Founded in 1967 by Margarete Scharf and her husband Karl, the restaurant spent its first four-plus decades on Buffalo’s East Side at the site of the former Rimbeck’s Schiller Park Tavern. Its sustained presence and popularity mirrored other longtime Buffalo establishments, whose popularity thrived within the city’s diverse ethnic neighborhoods. Longtime patrons could be found at the bar, grabbing a post-work beer or engaged in lengthy conversations in German. Others stopped by for a surefire, hearty home-cooked meal. In 2014, Scharf’s relocated to West Seneca – just south of the city – to replace the Deerhead Inn, a local staple that was closing after 52 years. The symbolic passing of the torch between family-owned establishments was quintessential Buffalo.

The Scharf family – Photo courtesy of Scharf’s

The atmosphere at Scharf’s blends family tradition with a comfortable dining experience where everyone feels welcome. An impressive oak bar room leads into a spacious dining area, complete with blue checkered tables, festive accordion music and decades of vintage advertisements, family photos, memorabilia and even a clock that counts down to the next Oktoberfest (a not-to-be-missed restaurant highlight since the beginning). Visitors in warmer months can also savor the outdoor patio. In this writer’s opinion, German fare knows no seasonal limitations. Neither should you.

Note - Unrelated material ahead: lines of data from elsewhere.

Computed values

With SevenNet-0+D3(BJ) (machine-learned potential), we obtain for Hf5SiN8 (space group F-43m) an isotropic aggregate V_P of 5.931 km s⁻¹, an isotropic aggregate V_S of 3.046 km s⁻¹ and a Debye temperature (elastic) of 441.3 K.

With PW91, we obtain for D019 WCo3 (remark: doubtful: it includes the strain energy of another functional's geometry) an E_form of -0.06 eV/atom.

Calculations on PbCaZr2O6 (space group Cmmm) with DFT-PBE yield a volume of 14.0 Å3/atom.

Calculations on CuInGeSe4 (space group I-4, #82) (ε_biax = +2% in the (001) plane) with PBE+D3(BJ) yield an energy relative to the unstrained structure of 2.183 meV per atom and an average in-plane normal stress (+ tensile, − compressive) of 0.701 GPa.

With PET-OMat-S (machine-learned potential), we obtain for Fe2CoNi (space group P4/mmm, #123) (ε_biax = -0.5% in the (100) plane) a volume of 11.4 Å3/atom.

Calculations on Mg2CdZnSe4 (space group P4mm, #99) with RPBE yield an E_form of -0.84 eV/atom.

With DFT-PBEsol, we obtain for Li2TaNbO6 (space group C2, #5) (uniaxial strain ε = -0.5% along [001]) a longest O bond length in the first coordination shell of 2.079 Å and a mean ε_trans of -0.012 %.

Calculations on IrCoSi2 (space group P21, #4) with DFT-PBE yield a B_0 of 236 GPa.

| formula | space group | method | result |
|---|---|---|---|
| CuAu-ordered GaAlAs₂ | P-4m2 | r2SCAN | volume 22.8 Å³ per atom |
| hexagonal Gd1 Ge1 Zn1(10-14) slab | P6₃/mmc | r2SCAN | surface energy 1.16 J/m² |
| MgCdSe2 | P-4m2 | HSE06 | theoretical band gap 2.49 eV |
| ZrSi2O6 | C2/c | a fit to the RPA's screening (on r2SCAN's bands) | inverse range of the screening 1.37 Å⁻¹ |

formula & space group & theory & density of states within about 0.2 eV of the Fermi level [states/eV per atom] \\
\hline
LaPtAuCd2 & P4/nmm & DFT-PBEsol & 0.401 \\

Crystal; Case; Method; Remark; ¹⁷O quadrupolar coupling constant C_Q [MHz]
amorphous InGaZnO4 of low density (5.53 g/cm³); "O atom (bonded to 2 In and 1 Ga; 3.55 Å from the defect) at an O vacancy holding one H (charge +1; as H on metal; the missing O was bonded to 4 In; nearest metals In at 2.2 Å, In at 2.3 Å, In at 2.5 Å, In at 2.5 Å and Ga at 3.5 Å)"; HSE06 on r2SCAN geometries; "such values missed their lab check; a learned potential made the glass"; 5.64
* LiAlSn2O6 (space group Pmm2): SevenNet-l3i5 (machine-learned potential) minimum optical phonon frequency ω_min at the Γ point (imaginary modes negative) -276.6 cm^-1
* Sc2InSe4Cl (space group C2/m): DFT (PBEsol) minimum optical phonon frequency ω_min at the Γ point (imaginary modes negative) -64.81 cm^-1
* Mg2LuAu2Ga2 (space group R-3m): PET-OMat-S (machine-learned potential) minimum optical phonon frequency ω_min at the Γ point (imaginary modes negative) 59.93 cm^-1
* PtIrGeSi (space group Pm): SevenNet-0 (machine-learned potential) minimum optical phonon frequency ω_min at the Γ point (imaginary modes negative) 30.73 cm^-1
* CaTl2Bi2 (space group Cmcm): DFT (PBEsol) minimum optical phonon frequency ω_min at the Γ point (imaginary modes negative) 14.89 cm^-1
* SrAuGe2 (space group Cmcm): PET-MAD-S 1.6 (machine-learned potential) minimum optical phonon frequency ω_min at the Γ point (imaginary modes negative) 30.84 cm^-1
* hcp Mg (space group P63/mmc), +2% biaxial strain in the (0001) plane: EAM (force field) minimum optical phonon frequency ω_min at the Γ point (imaginary modes negative) 156.6 cm^-1
* wurtzite ZnS: Stillinger-Weber (force field) minimum optical phonon frequency ω_min at the Γ point (imaginary modes negative) 84.96 cm^-1
* Nb2SSe3 (space group P3m1): GFN1-xTB (tight binding) minimum optical phonon frequency ω_min at the Γ point (imaginary modes negative) -38.19 cm^-1
* LiSiNO (space group Pmmn): MACE-MPA-0 (machine-learned potential) minimum optical phonon frequency ω_min at the Γ point (imaginary modes negative) 217.1 cm^-1
* V7Mn (space group I4/mmm): MACE-MPA-0 (machine-learned potential) minimum optical phonon frequency ω_min at the Γ point (imaginary modes negative) 162.5 cm^-1
* HfSn2S4Se2 (space group C2/m): PET-MAD-S 1.6+D3(BJ) (machine-learned potential) minimum optical phonon frequency ω_min at the Γ point (imaginary modes negative) 41.59 cm^-1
Calculated properties

* clean Cu(111) vs. amorphous TiO₂ with 4.1 OH/nm², initial uptake of tetrakis(tert-butoxo)hafnium with no inhibitor, 10 Pa precursor partial pressure: transition-state theory on optB88-vdW//r2SCAN+rVV10 (no better than guessing on published processes) (remark: r2SCAN+rVV10 missed its lab check on sticking probabilities; first steps on ideal surfaces, not a film's selectivity; one patch of a glass that a learned potential made; this approach missed its lab check on selectivity; uptake on TiO2 may be too high) log10 of the uptake selectivity for Cu(111) over TiO₂ (ratio of rates) at 150 °C -0.5
* a-InZnO (In:Zn = 1:1), O atom (bonded to 1 In and 3 Zn; 3.11 Å from the defect) at an O vacancy holding one H (charge -1; as H on metal; the missing O was bonded to 1 In and 3 Zn; nearest metals Zn at 1.8 Å, Zn at 2.1 Å, In at 2.2 Å, Zn at 2.4 Å and Zn at 3.3 Å): DFT-r2SCAN (remark: such values missed their lab check; a learned potential made the glass; it may ionize in a larger cell; metals trap two of the electrons, and in HSE06 such forms are almost never as stable as charge +1) oxygen-17 quadrupolar coupling C_Q -1.37 MHz, η (EFG) 0.52
* dipolar dissociation (DD) channel e⁻ + SiF(OH)₂ → [OH]⁻ + [SiF(OH)]⁺ + e⁻ (gas phase): ωB97M-V//ωB97X-D3(BJ) (remark: not checked against measurements) reaction threshold energy from thermochemistry at 0 K 11.40 eV
* subsurface interstitial N under the ferromagnetic Co(0001) surface, N coverage of 2.1 atoms/nm², most favorable site 2.15 to 4.3 Å beneath the surface: RPBE on rescaled rev-vdW-DF2 geometries (remark: the same calculation in rev-vdW-DF2 missed its lab check on pure metals) E_abs = E(host + N) − E(host) − [E(NH₃, gas) − 3/2 E(H₂, gas)] 1.84 eV, E_rel with respect to N_ads 1.10 eV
We ran r2SCAN on langbeinite-type Rb₂Cd₂(SO₄)₃ and found that its average QTAIM atomic volume of Rb is 25.8 Å3, its average QTAIM atomic volume of Cd is 14.3 Å3, its average QTAIM atomic volume of S is 3.5 Å3 and its average QTAIM atomic volume of O is 15.9 Å3. When La3PtNTe (P21/m) is calculated with r2SCAN+rVV10, the Re ε_r at 633 nm wavelength is 5.6 and the imaginary dielectric function ε_2(633 nm) is 3.4. We ran r2SCAN on Ca6 Pd1 Si2 (P6̄2m, hexagonal) and found that its V_zz(Pd) is 6.50 ×10²¹ V/m², its η_Q(Pd) is 0.00, its abs(C_Q) for Pd is 104 MHz, its highest Pd NQR frequency is 31.1 MHz, its V_zz(Si) is 0.97 ×10²¹ V/m² and its η_Q(Si) is 0.00. When BaAu (Pm-3m) is calculated with r2SCAN, the DOS at E_F with SOC is 0.78 per eV per atom.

First-principles data

- InGaZnO4 (amorphous, low density, 5.53 g/cm³), O atom (bonded to 2 Ga and 1 Zn at 1.84 to 1.89 Å), defect-free, quenched sample 7: LAK on r2SCAN geometries (remark: such values missed their lab check; a learned potential made the glass) ¹⁷O NMR quadrupolar coupling parameter C_Q 4.89 MHz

crystal	space group	system	method	mean density of states in a window of roughly ±0.4 eV centred on EF [states/eV per atom]	net magnetic moment of the simulation cell (spin only) [Bohr magnetons]	maximum atom-resolved spin moment [Bohr magnetons]
C15 TaCo2	Fd-3m	Ti substituting for Co, 1 in 16	GGA-PBEsol	1.342	0.017	0.003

First-principles data

formula	space group	theory	formation energy [eV per atom]
AuAsTe	C2/m	r²SCAN+rVV10	0.1
Ru5Si3	Pbam, no. 55	r2SCAN meta-GGA	-0.5
Sc2CuAu	P4/mmm, no. 123	r²SCAN+rVV10	-0.6
Ba24Hf5WO36	P-3, no. 147	r2SCAN meta-GGA	-3.0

First-principles data

Compound  Symmetry  Functional  Remark  Volume [Å3/atom]  observed
intermetallic HfZr3Mn8  P3m1  PET-OMat-S (machine-learned potential)  -  14.3  -
silver aluminum tungsten oxide (AgAlW2O8)  P2/c  PET-MAD-S 1.6+D3(BJ) (machine-learned potential)  -  11.4  -
Li5Al4  P-3m1  SevenNet-0 (machine-learned potential)  -  16.1  -
La4N3H3  P2/m  DFT (PBEsol)  -  16.8  -
indium monosulfide  C2/m  r²SCAN+D4  -  23.9  InS (Pnnm): volume = 23.29 Å³/atom (diffraction)
zinc cadmium selenide (Zn3CdSe4)  P-43m  DFT (LDA)  -  22.8  -
intermetallic MgAl4  P-1  EAM (force field)  doubtful  17.4  -
manganese nickel telluride (MnNiTe2)  R-3m  DFT (PBEsol)  -  20.0  -
orthorhombic tridymite (SiO2)  C2221  DFT (PBE)  -  15.7  volume = 15.08 Å³/atom (diffraction)
Ga5P2As3  Imm2  DFT (r2SCAN)  -  21.7  -
cadmium zinc oxide (CdZnO2)  Cm  DFT (PBE)  -  14.4  -
lead titanium telluride (PbTiTe3)  R3m  rev-vdW-DF2  -  30.5  -
intermetallic TaWMo  Fmm2  DFT (PBE)  -  16.6  -
magnesium zinc chloride (MgZnCl4)  C2/m  SevenNet-0+D3(BJ) (machine-learned potential)  -  21.9  -
AuCuSn2  P-3m1  PET-MAD-S 1.6 (machine-learned potential)  -  20.7  -
K4TiO4  P-1  DFT (PBEsol)  -  18.7  -
manganese metal  Fm-3m  DFT (PBEsol)  doubtful  10.4  Mn (I-43m): volume = 12.21 Å³/atom (298 K, diffraction)
GeSi5  P3m1  DFT (PBE)  -  21.0  -
GeC  P-6m2  GFN1-xTB (tight binding)  -  12.9  -
Cd3GeS4  R3m  DFT (PBEsol)  -  19.8  -
Mg2SSe  P3m1  PET-OMAD-S (machine-learned potential)  -  24.3  -
Al3Ba3Si2Ge  R32  MACE-MPA-0 (machine-learned potential)  -  27.7  -
intermetallic FeCo2  P-6m2  SevenNet-0 (machine-learned potential)  -  11.1  -
AsNbO4  Pmn21  PBE+D3(BJ)  -  14.8  -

Classic Buffalo Spotlight: Scharf’s

Photo courtesy of Scharf’s

The fare is also terrific. German bier [sic] adventurers won’t be disappointed by the six tap selections along with a range of bottles – some of which are more challenging to find elsewhere. Don’t hold back with your meal. The savory potato pancakes are dynamite and best enjoyed with a dollop of sour cream. The classic wiener schnitzel is also not to be missed, especially with a side of German potato salad and red cabbage. But don’t forget your salad. It becomes easier with homemade German House Salad Dressing – a recipe developed by Margarete Scharf that dates back to the restaurant’s early years.

Today, Scharf’s thrives with the same family spirit and trueness to its heritage. Margarete and Karl’s son Jerry runs the restaurant with the help of his wife and sons. And after 50 years, their commitment to a home-cooked experience is a recipe that keeps people coming back.